International Association for Cryptologic Research

International Association
for Cryptologic Research

IACR News item: 11 May 2023

Tianrui Wang, Anyu Wang, Xiaoyun Wang
ePrint Report ePrint Report
Code-based cryptography has received a lot of attention recently because it is considered secure under quantum computing. Among them, the QC-MDPC based scheme is one of the most promising due to its excellent performance. QC-MDPC based scheme is usually subject to a small rate of decryption failure, which can leak information about the secret key. This raises two crucial problems: how to accurately estimate the decryption failure rate and how to use the failure information to recover the secret key. However, the two problems are challenging due to the difficulty of geometrically characterizing the bit-flipping decoder employed in QC-MDPC, such as using decoding radius.

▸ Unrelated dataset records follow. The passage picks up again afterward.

First-principles data

bond scission of adsorbed HCN that gives CH* and N* on rhodium (111) | r²SCAN+rVV10//rev-vdW-DF2 (remark: not checked against measurements; the slab's lower magnetic state isn't used) | surface reaction energy ΔE, each adsorbate in its own cell -0.85 eV
reaction OsOCl4(g) → OsOCl3(g) + Cl(g) | PBE0-D3(BJ)//ωB97X-D3(BJ) (remark: not checked against measurements) | D_0 2.34 eV
gas-phase silyl group transfer between Ga(CH3)3 and Si2H6 producing Ga(SiH3)(CH3)2 and SiH3CH3 | transition-state theory with Eckart tunneling on CCSD(T)//ωB97X-D3(BJ) (remark: not checked against measurements; its basis overbinds saddles with such heavy atoms, so the barrier is probably too low) | common logarithm of the high-pressure limiting rate coefficient in cm³ molecule⁻¹ s⁻¹ at 100 °C -35.0 | common logarithm of the high-pressure limiting rate coefficient in cm³ molecule⁻¹ s⁻¹ at 200 °C -30.7 | common logarithm of the high-pressure limiting rate coefficient in cm³ molecule⁻¹ s⁻¹ at 300 °C -27.8 | common logarithm of the high-pressure limiting rate coefficient in cm³ molecule⁻¹ s⁻¹ at 400 °C -25.8
the aqueous cleavage of the Si-Ge bond of Si(OSiH3)3-GeH3 (a cluster model of SiGe under its native oxide) by HF, 3 further explicit waters, etchant at 1 mol/L, associative path | ωB97M-V/SMD//B3LYP-D4 (remark: this method missed its lab check) | relative Gibbs energy of the pre-reactive complex (25 °C, separated reactants as zero) 36.6 kJ mol⁻¹ | Gibbs free energy difference ΔG at 25 °C of transition state 1 (Si-F formation accompanied by H transfer) with respect to the sum of the isolated reactants 60.1 kJ mol⁻¹ | ΔG for forming the first intermediate, an adduct, from the separate reactants at 25 °C 53.4 kJ mol⁻¹ | ΔG_TS2 relative to the free reactants (Si-Ge breaking, T = 25 °C) 77.6 kJ mol⁻¹ | G_rel of the product complex (25 °C, reference: infinitely separated reactants) -83.0 kJ mol⁻¹
bare Si(100), with buckled dimers (p(2×2)), Zr atom (bonded to 4 N, and to 2 Si of the surface) of intact adsorbed Zr(NMe2)4, coverage 0.85 per nm² | r²SCAN on r²SCAN+rVV10 geometries | Q_Bader of Zr (ground state) 2.23 e
H-covered InP(001)-2×2, reaction SiH4(g) + H* → SiH3* + H2(g) (exchange with a surface group; the molecule's H atom bonds to the surface group's H atom, and the rest of the molecule stays on the surface) at a surface P atom, one H on each dimer, 1.39 nm² cell | r²SCAN+rVV10 | difference in zero-point energy between the transition state and the adsorbed state -0.08 eV | ZPE contribution to the saddle-point energy relative to the separated reactants -0.04 eV | ΔZPE_ads before reaction 0.04 eV | zero-point vibrational energy (ZPVE) correction to the reaction energy between separated reactants and separated products -0.11 eV
underdense amorphous InGaZnO4 of density 4.75 g/cm³, In atom (bonded to 5 O; 3.43 Å from the defect) at an O vacancy holding one H (charge -1; as H on metal; the missing O was bonded to 2 In and 1 Ga; nearest metals Ga at 1.6 Å, In at 2.3 Å, Ga at 3.3 Å, In at 3.6 Å and In at 3.7 Å) | LAK on r²SCAN geometries (remark: such values missed their lab check, which had only other elements; a learned potential made the glass; metals trap two of the electrons, and in HSE06 such forms are almost never as stable as charge +1) | QCC C_Q for In-115 77 MHz
amorphous phase of In-Ga-Zn-O with 2:1:1 cation stoichiometry, O atom (bonded to 1 In, 1 Ga and 1 Zn; 2.99 Å from the defect) at an O vacancy holding one H (charge +1; as H on metal; the missing O was bonded to 1 In, 1 Ga and 1 Zn; nearest metals Zn at 1.7 Å, In at 2.1 Å, Ga at 2.5 Å, Ga at 3.0 Å and Zn at 3.6 Å) | r2SCAN (remark: not checked against measurements; a learned potential made the glass; includes a lasting rearrangement of the glass; without the cell's charged background, about 0.2 eV higher per unit of positive charge; with the core hole its sign may differ) | O 1s binding energy shift in the initial-state approximation, relative to the O mean in the pristine film 0.23 eV | initial-state chemical shift of the O 1s XPS binding energy from the same atom's defect-free value 0.44 eV
B-for-Si substitution at the (110) twin interface in MnP-type NiSi, one solute atom per 0.68 nm² | r2SCAN (remark: not checked against measurements; the fracture surfaces are metastable) | Rice-Wang ΔW_sep per solute, no solute migration to a better surface site after cleavage (< 0 embrittling) -0.26 eV | change in work of separation per unit area (solute left in its as-cleaved position) -0.06 J/m^2 | surface segregation energy from a substitutional site in bulk NiSi, solute left at its as-cleaved site (negative if bound) -0.65 eV
gas-phase dissociative ionization e⁻ + ZrCpCl → ZrCl + Cp⁺ + 2 e⁻ | r²SCAN-D4//ωB97X-D3(BJ) (remark: not checked against measurements; a ground state's spin is unsure) | reaction threshold energy from thermochemistry at 0 K 12.95 eV
amorphous phase of In-Ga-Zn-O with 2:2:1 cation stoichiometry, Ga atom (bonded to 4 O at 1.82 to 1.89 Å), defect-free, quenched sample 6 | HSE06 on r²SCAN geometries (remark: such values missed their lab check; a learned potential made the glass) | C_Q (e²qQ/h) of ⁷¹Ga 13.1 MHz
a shorted capacitor of polar (Pca21) Hf0.5Zr0.5O2 (001) between W(110) electrodes, 8 cation planes thick, ordered alloy, bcc W strained to fit the film, abrupt single-domain model, polarization counted from cubic fluorite, with 1/2 O added for each outermost cation at its top interface, polarized away from the top interface | RPBE on r²SCAN+rVV10 geometries (remark: not checked against measurements) | E_z in the film (+z along the out-of-plane polarization) 1.1 MV/cm
aluminum nitride (AlN), aluminum-site lead, charge -1 | r2SCAN | minimum principal value of the onsite force-constant tensor Φ_ii of the lead atom 15.8 eV/Å² | middle eigenvalue of the on-site force-constant matrix of Pb 15.8 eV/Å² | on-site force constant of Pb along the stiffest direction 16.0 eV/Å²
Cu in Fm-3m, free-standing 0.62 nm thick (111) film, 3 atomic layers, with 9 F atoms/nm² adsorbed in an ordered layer on the top face | r2SCAN | relaxed interlayer distance between layers 1 and 2 from the top 2.041 angstrom | relaxed interlayer distance between layers 2 and 3 from the top 2.051 angstrom
beta-gallium oxide, pair made of the oxygen vacancy and the oxygen vacancy, on the O site with 3 Ga neighbours at a mean 1.91 Å and the O site with 3 Ga neighbours at a mean 1.87 Å, net spin 1 μB at charge +3 and 0 μB at charge +2, in a metastable form at charge +3 | HSE06 (remark: one charge is never the lowest (negative U); the pair isn't bound at some charges; from an extrapolated curve; such barriers missed their lab check, and real ones can be far lower) | classical electron trapping barrier from configuration-coordinate potential energy curves, defect charge +3 before capture 0.67 eV
Al3Nb in I4/mmm, jump of one host Al atom into a neighboring Al vacancy, 2.88 Å jump with fractional vector -0.5, 0, -0.25, from the 2b Al site to the 4d Al site, D022 structure | PBEsol (remark: not checked against measurements) | activation barrier for the jump 0.83 eV | reverse barrier height E_b(reverse) 1.21 eV
Zn + Ge system (two neutral atoms in free space), lowest electronic state found, relative to the separate atoms | scalar-relativistic ωB97M-V (remark: not checked against measurements) | pair interaction energy at an interatomic distance of 2 Å 0.327 eV | pair interaction energy at an interatomic distance of 2.2 Å -0.394 eV
HfO2:V,N (antipolar Pbca, V = 6.25% of cations, N = 3.12% of anions), stress-free, one quasi-random Hf30V2O62N2 cell | r²SCAN+rVV10 | effective CN of N 1.0 | average first-shell bond length of N 1.627 angstrom
fluorinated wurtzite ZnO(10-10), with 11.9 F per nm², surface Zn atom (bonded to 3 O and F, and to O of the adsorbate; 2.5 Å below the adsorbate-free surface's top heavy atom) beside reacted HCOOH (split into CHO2 (on Zn) and H (on O)), coverage 0.75 per nm² | r²SCAN on r²SCAN+rVV10 geometries (remark: the surface is metastable, as it has a lower form; other products may be lower) | Q_Bader of Zn (ground state) 1.36 e | Zn Bader charge (core-hole state, incl. hole charge) 1.95 e
α-alumina in R-3c, aluminum-site niobium | HSE06 | nearest-neighbor Nb-O distance (charge state +2) 1.88 angstrom | niobium displacement from the lattice site in the +2 charge state 0.06 angstrom | nearest-neighbor Nb-O distance (charge state +1) 1.90 angstrom | niobium displacement from the lattice site in the +1 charge state 0.08 angstrom | nearest-neighbor Nb-O distance (charge state 0) 2.03 angstrom | niobium displacement from the lattice site in the 0 charge state 0.08 angstrom
reaction OsOCl3(g) → OsOCl2(g) + Cl(g) | B2GP-PLYP-D3(BJ)//ωB97X-D3(BJ) (remark: not checked against measurements) | D_0 2.54 eV
cubic yttrium oxide in Ia-3, yttrium vacancy, charge +2, spin 3/2, on the Y site with 6 O at a mean 2.28 Å, about C2 symmetry, nucleus: Y with 6 O at 2.20 to 2.40 Å, 2.4 Å from the atom with the most spin, mean of 2 alike | PBEsol on HSE06 geometries (remark: the state is in doubt; the ground state is unsure; the isotropic part lacks core polarization) | ⁸⁹Y isotropic hyperfine coupling constant 1.34 MHz | Y-89 axial HFCC b (A∥ = a_iso + 2b) -0.18 MHz
the gas-phase dissociative electron attachment e⁻ + InEtCl2 → InEtCl⁻ + Cl | CCSD(T)//ωB97X-D3(BJ) (remark: not checked against measurements) | reaction threshold energy from thermochemistry at 0 K 1.80 eV
chlorine occupying ruthenium sites at a Σ7 (321)/[-111] symmetrical tilt boundary in RuAl with the CsCl structure, 1.0 solute atoms per nm² | PBEsol (remark: not checked against measurements) | segregation energy from the same sort of site in bulk RuAl (negative if bound) at the most stable site -1.64 eV
HCHO adsorbed on Mo(110) | detailed balance with unit sticking on RPBE//rev-vdW-DF2 (remark: the same calculation in rev-vdW-DF2 missed its lab check on binding energies) | log10(k_des/s⁻¹) at 200 °C 1.0 | log10(k_des/s⁻¹) at 300 °C 3.8 | log10(k_des/s⁻¹) at 400 °C 5.8
H-covered Si0.75Ge0.25(001)-2×1, coherently strained to Si (−1.0% in-plane strain), reaction Si2H6(g) + H* → SiH3* + SiH4(g) (exchange with a surface group; the molecule's Si atom gives one of its own H atoms to the leaving group, and takes the surface's) at a surface Si atom, 2.36 nm² cell | r²SCAN+rVV10 (remark: not checked against measurements; one random arrangement of the alloy) | precursor-state adsorption energy before reaction (negative = bound) -0.35 eV | reaction energy ΔE, separated reactants → separated products -0.29 eV | energy change from separated reactants to products still adsorbed on the surface -0.44 eV | desorption energy E_des (gaseous product) 0.15 eV
bare β-Si3N4 (0001) surface, Cl atom (bonded to Si of the surface) of the adsorbed product of the step HfCl4 → HfCl3* + Cl*, coverage 0.67 per nm² | r²SCAN ΔSCF on r²SCAN+rVV10 geometries (remark: its lab check passed, but had no case like this; the surface is metastable, as it has a lower form; the product may have lower forms) | Cl 2p3/2 binding energy (referenced to the vacuum level of the adsorbate-free surface, calibrated to one measured line) 204.31 eV
zinc-blende SiGe in F-43m, interstitial Ge, an ordered alloy, net spin 1 μB at charge +1 and 0 μB at charge 0, in a metastable form at charge +1 | HSE06 (remark: one charge is never the lowest (negative U); the same atoms are lower as another defect; one vibration describes it poorly; from an extrapolated curve; such barriers missed their lab check, and real ones can be far lower) | classical electron trapping barrier from configuration-coordinate potential energy curves, defect charge +1 before capture 0.42 eV
the gas-phase dissociative electron attachment e⁻ + CoCp(C2H4) → Co(C2H4)⁻ + Cp | r²SCAN-D4//ωB97X-D3(BJ) (remark: not checked against measurements; a ground state's spin is unsure) | reaction threshold energy from thermochemistry at 0 K 3.46 eV
single lithium adatom on a suspended pristine graphene membrane | r²SCAN+rVV10 (remark: not checked against measurements) | through-sheet diffusion barrier from where the atom lands 7.58 eV
amorphous SiO2 with 4.1 OH per nm², reaction O-H* + RuO4 → O-RuO3(OH)* at a full inhibitor layer of butylphosphonic acid (bound by BuPO3H2 + OH* → PC4H10O3* + H2O; 3.4 per nm²), 1.45 nm² cell, gas at 10 Pa | transition-state theory on optB88-vdW//r²SCAN+rVV10 (remark: not checked against measurements; one patch of a glass that a learned potential made; the product can fall back, so it assumes a further step that takes 1 s; the slab has a lower form; with estimated vibrations) | log10 of the net rate per site in s⁻¹ at 150 °C, ignoring competing reactions -29.5 | log10 of the net rate per site in s⁻¹ at 250 °C, ignoring competing reactions -26.2 | log10 of the net rate per site in s⁻¹ at 350 °C, ignoring competing reactions -23.9
gaseous W(PF3), name: (trifluorophosphine)tungsten | binary-encounter-Bethe (BEB) theory on Hartree-Fock orbitals with an ωB97M-V threshold (remark: not checked against measurements; its ionization threshold is unsure; Hartree-Fock's electronic state may differ from DFT's; a ground state's spin is unsure) | total electron impact ionisation cross-section at 50 eV 10.4 Å² | total electron impact ionisation cross-section at 70 eV 11.1 Å² | total electron impact ionisation cross-section at 100 eV 11.1 Å² | total electron impact ionisation cross-section at 200 eV 9.31 Å² | total electron impact ionisation cross-section at 500 eV 5.77 Å² | total electron impact ionisation cross-section at 1000 eV 3.59 Å²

In this work, we introduce the gathering property and show that it is strongly connected with the decryption failure rate of QC-MDPC. Based on the gathering property, we present two results for QC-MDPC based schemes. The first is a new construction of weak keys obtained by extending the keys that have gathering property via ring isomorphism. For the set of weak keys, we present a rigorous analysis of the probability, as well as experimental simulation of the decryption failure rates. Considering BIKE's parameter set targeting $128$-bit security, our result eventually indicates that the average decryption failure rate is lower bounded by $DFR_{avg} \ge 2^{-122.57}$. The second is a key recovery attack against CCA secure QC-MDPC schemes using decryption failures in a multi-target setting. By decrypting ciphertexts with errors satisfying the gathering property, we show that a single decryption failure can be used to identify whether a target's secret key satisfies the gathering property. Then using the gathering property as extra information, we present a modified information set decoding algorithm that efficiently retrieves the target's secret key. For BIKE's parameter set targeting $128$-bit security, a key recovery attack with complexity $2^{119.88}$ can be expected by using extrapolated decryption failure rates.